In fact, some of these very experiences may ultimately be part of an inner calling.
Here are a few questions you can ask yourself to fully examine how they might be:
- Do any of the experiences you listed in your journal fit with one or more of your strong interests?
- Do you see correlations or obvious combinations between two or more of these experiences?
- Do any of these experiences relate to how you envision a passionate career?
- Which experiences do you find yourself intentionally repeating?
- Which experiences created the most profound, memorable feelings?
Even if these moments are just random times of feeling good, with no connection to your passion, they can make you more aware of the true nature of your life. In most cases, you have many more happy, fulfilling moments than you give yourself credit for.
When you have a moment to sit and think about these questions, make notes about your thoughts in your journal. Go back and review your journal entries regularly to look for patterns and repeat experiences.
These are the experiences that you want more of in your life in order to maximize your positive feelings and inner callings.
Work on your journal for several weeks — allowing yourself enough time to have a variety of experiences and situations to review.
At the end of 3-4 weeks, take an hour or so with your journal and your notes to create a master list of experiences and the corresponding feelings associated with them.
You will need to label the experiences with a word or short descriptive phrase, like “being creative,” “serving,” or “leading groups.” Then next to the word or phrase write down the feelings the experience evoked.
And finally, write down a score from 1-5 related to how important the experience and feelings are to you (with 5 being most important).
So for my examples above, I would write the following . . .

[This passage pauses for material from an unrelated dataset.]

["N", 0.0003, 0.8326, 0.5718], ["N", 0.0072, 0.3358, 0.5705], ["Ga", 0.1661, 0.6655, 0.5297], ["Ga", 0.3327, 0.9999, 0.529], ["Ga", 0.1672, 0.1682, 0.5314], ["Ga", 0.3336, 0.498, 0.531], ["Ga", 0.5018, 0.8331, 0.5291], ["Ga", 0.5015, 0.3341, 0.5316], ["Ga", 0.6676, 0.6672, 0.5303], ["Ga", 0.8349, 0.9998, 0.5295], ["Ga", 0.6681, 0.1691, 0.5302], ["Ga", 0.8324, 0.4995, 0.5308], ["Ga", 0.999, 0.8333, 0.5304], ["Ga", 0.0024, 0.3344, 0.5301], ["N", 0.0, 0.5, 0.5172], ["N", 0.1667, 0.8333, 0.5172], ["N", 0.0, 0.0, 0.5172], ["N", 0.1667, 0.3333, 0.5172], ["N", 0.3333, 0.6667, 0.5172], ["N", 0.3333, 0.1667, 0.5172], ["N", 0.5, 0.5, 0.5172], ["N", 0.6667, 0.8333, 0.5172], ["N", 0.5, 0.0, 0.5172], ["N", 0.6667, 0.3333, 0.5172], ["N", 0.8333, 0.6667, 0.5172], ["N", 0.8333, 0.1667, 0.5172], ["Ga", 0.0, 0.5, 0.4764], ["Ga", 0.1667, 0.8333, 0.4764], ["Ga", 0.0, 0.0, 0.4764], ["Ga", 0.1667, 0.3333, 0.4764], ["Ga", 0.3333, 0.6667, 0.4764], ["Ga", 0.3333, 0.1667, 0.4764], ["Ga", 0.5, 0.5, 0.4764], ["Ga", 0.6667, 0.8333, 0.4764], ["Ga", 0.5, 0.0, 0.4764], ["Ga", 0.6667, 0.3333, 0.4764], ["Ga", 0.8333, 0.6667, 0.4764], ["Ga", 0.8333, 0.1667, 0.4764], ["N", 0.1667, 0.6667, 0.463], ["N", 0.3333, 1.0, 0.463], ["N", 0.1667, 0.1667, 0.463], ["N", 0.3333, 0.5, 0.463], ["N", 0.5, 0.8333, 0.463], ["N", 0.5, 0.3333, 0.463], ["N", 0.6667, 0.6667, 0.463], ["N", 0.8333, 1.0, 0.463], ["N", 0.6667, 0.1667, 0.463], ["N", 0.8333, 0.5, 0.463], ["N", 0.0, 0.8333, 0.463], ["N", 1.0, 0.3333, 0.463], ["Ga", 0.1667, 0.6667, 0.4223], ["Ga", 0.3333, 1.0, 0.4223], ["Ga", 0.1667, 0.1667, 0.4223], ["Ga", 0.3333, 0.5, 0.4223], ["Ga", 0.5, 0.8333, 0.4223], ["Ga", 0.5, 0.3333, 0.4223], ["Ga", 0.6667, 0.6667, 0.4223], ["Ga", 0.8333, 1.0, 0.4223], ["Ga", 0.6667, 0.1667, 0.4223], ["Ga", 0.8333, 0.5, 0.4223], ["Ga", 0.0, 0.8333, 0.4223], ["Ga", 1.0, 0.3333, 0.4223], ["N", 0.0, 0.5, 0.4089], ["N", 0.1667, 0.8333, 0.4089], ["N", 0.0, 0.0, 0.4089], ["N", 0.1667, 0.3333, 0.4089], ["N", 0.3333, 0.6667, 0.4089], ["N", 0.3333, 0.1667, 0.4089], ["N", 0.5, 0.5, 0.4089], ["N", 0.6667, 0.8333, 0.4089], ["N", 0.5, 0.0, 0.4089], ["N", 0.6667,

Description: coaching and connecting
Feelings: valued, significant, useful
Description: simplifying and organizing
Feelings: productive, uncluttered, happy
Once you have this master list compiled, you will begin to pay more and more attention to situations in your life that fit in with this list and merit a high score.
You may even begin to realize that your life right now has more good experiences happening than you initially thought. Focusing on the positive in life is a great exercise in shifting your attitude and building self-esteem.

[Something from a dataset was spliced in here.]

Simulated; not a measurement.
{"formula": "Hf5Sn3", "space_group": "P6_3/mcm", "property": "relaxed structure and ground state", "method": {"name": "OFR2", "program": "VASP 6.6.1", "in_general": "The crystal is relaxed with density functional theory in VASP, a plane-wave PAW code, using OFR2, a meta-GGA functional that takes the density's Laplacian in place of the orbitals' kinetic energy, with spin. DFT starts from a learned potential's guess (PET-MAD or PET-OMat) where that lies near the starting structure, and from the starting structure too where the guess goes far. A few collinear magnetic orders are tried wherever a moment survives, and the relaxation keeps the starting symmetry unless such an order lowers it. All this is at 0 K, for perfectly ordered crystals, without zero-point energy, spin–orbit coupling, a Hubbard U or long-range dispersion forces. VASP gives the energies, forces and stresses, and our own optimiser moves the atoms and the cell, with the stress corrected for the finite cutoff. In our tests 14 of 17 magnets with up to four atoms gave a result, for 4 to 38 core-hours each, and most larger ones hadn't after three hours on 16 CPUs. Its stress missed its energy's slope by enough to move the volumes of elemental H, Mn and Fe by 4 to 5%, and its forces on Zr were noisy by up to 0.08 eV/Å. Two elements that it doesn't take here converged in it to energies that seem too low by over 0.1 eV per atom, and a compound could do the same.", "caveats": ["In our tests this functional took one or more elements, which it isn't run on, to energies that seem too low by over 0.1 eV per atom. A compound could do the same."]}, "values": {"volume_Å3_per_atom": 21.41, "density_g_per_cm3": 12.1, "formation_energy_eV_per_atom": -0.406, "band_gap_eV": 0.0, "magnetic_order": "none"}, "structure": {"cell": {"a": 8.359, "c": 5.662}, "sites": [["Hf", "4d", "1/3", "2/3", 0], ["Hf", "6g", 0.2446, 0, 0.25], ["Sn", "6g", 0.6072, 0, 0.25]], "relaxed_in": "OFR2", "starting_structure": "a measured one from the Crystallography Open Database", "before_relaxation": {"space_group": "P6_3/mcm", "cell": {"a": 8.376, "c": 5.737}, "sites": [["Hf", "4d", "1/3", "2/3", 0], ["Hf", "6g", 0.24, 0, 0.25], ["Sn", "6g", 0.615, 0, 0.25]]}}, "measured": ["Measured at an unlisted temperature: a = 8.376 Å and c = 5.737 Å (Monatshefte für Chemie 91, 1174, 1960; COD 1523285). The relaxed volume is 1.7% smaller. In the measured cell, the relaxed fractional coordinates put every atom within 0.07 Å of its measured place."], "notes_on_the_results": {"notes": ["Relaxed Hf₅Sn₃: space group P6_3/mcm, 16 atoms in the primitive cell, 21.41 Å³ per atom, 12.10 g/cm³", "Neighbours: Hf1 has 8 Hf (2 at 2.83 and 6 at 3.52 Å) and 6 Sn at 2.94 Å. Hf2 has 5 Sn (2 at 2.87, 1 at 3.03 and 2 at 3.09 Å) and 10 Hf (4 at 3.49, 4 at 3.52 and 2 at 3.54 Å). Sn has 9 Hf at 2.87 to 3.09 Å and 2 Sn at 3.35 Å.", "Formation energy: −0.406 eV per atom, from hcp Hf (space group P6_3/mmc) and grey Sn (space group Fd-3m).", "Magnetism: no moments. No lower state came from starting with parallel spins.", "Band gap (OFR2): none, so it is a metal. The density of states at the Fermi level, averaged over about 0.1 eV, is 0.47 per eV per atom."]}, "run_times": {"this_calculation": ["VASP, OFR2 single point, 2 runs (16 atoms, light settings): 13 min (96 k-points) and 78 min (36 k-points, spin-polarised) on 4 vCPUs (AMD EPYC).", "VASP, OFR2 single point, 2 runs (16 atoms): 9.5 min (96 k-points, spin-polarised, light settings) and 10 min (175 k-points) on 16 vCPUs.", "The learned potential PET-OMat, finite-difference Hessian to precondition DFT's relaxation, 2 runs (16 atoms): 8 to 9 s each on 4 vCPUs (AMD EPYC).", "VASP, OFR2 relaxation, 2 runs (16 atoms): 19 min (175 k-points, 3 steps) and 26 min (96 k-points, 4 steps) on 16 vCPUs.", "VASP, OFR2 single point with band energies (16 atoms, 175 k-points, bands at 68 k-points): 16 min on 16 vCPUs (AMD EPYC).", "Together these used 28 vCPU-hours."]}}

But of course, you may still want to create a life that pulls all of these values and good feelings into one passionate pursuit.
This is the point where you need to implement research, prioritizing, and some creative thinking to visualize a way to build a career or a side-interest around your inner calling and joyful experiences.
One additional thing to remember as you consider all that you are learning about yourself through this exercise: pay particular attention to experiences that evoke feelings of purpose and meaning.
A life that is grounded in purpose is the most satisfying kind of life to have. Doing something you love that also serves the world will provide a level of joy and fulfillment you never dreamed possible.
The more data you gather about your daily experience of life, the more you'll be able to recreate experiences that help you bypass the negativity bias.
Without this bias impeding your vision, you can see the potential you already have to find and live your passion.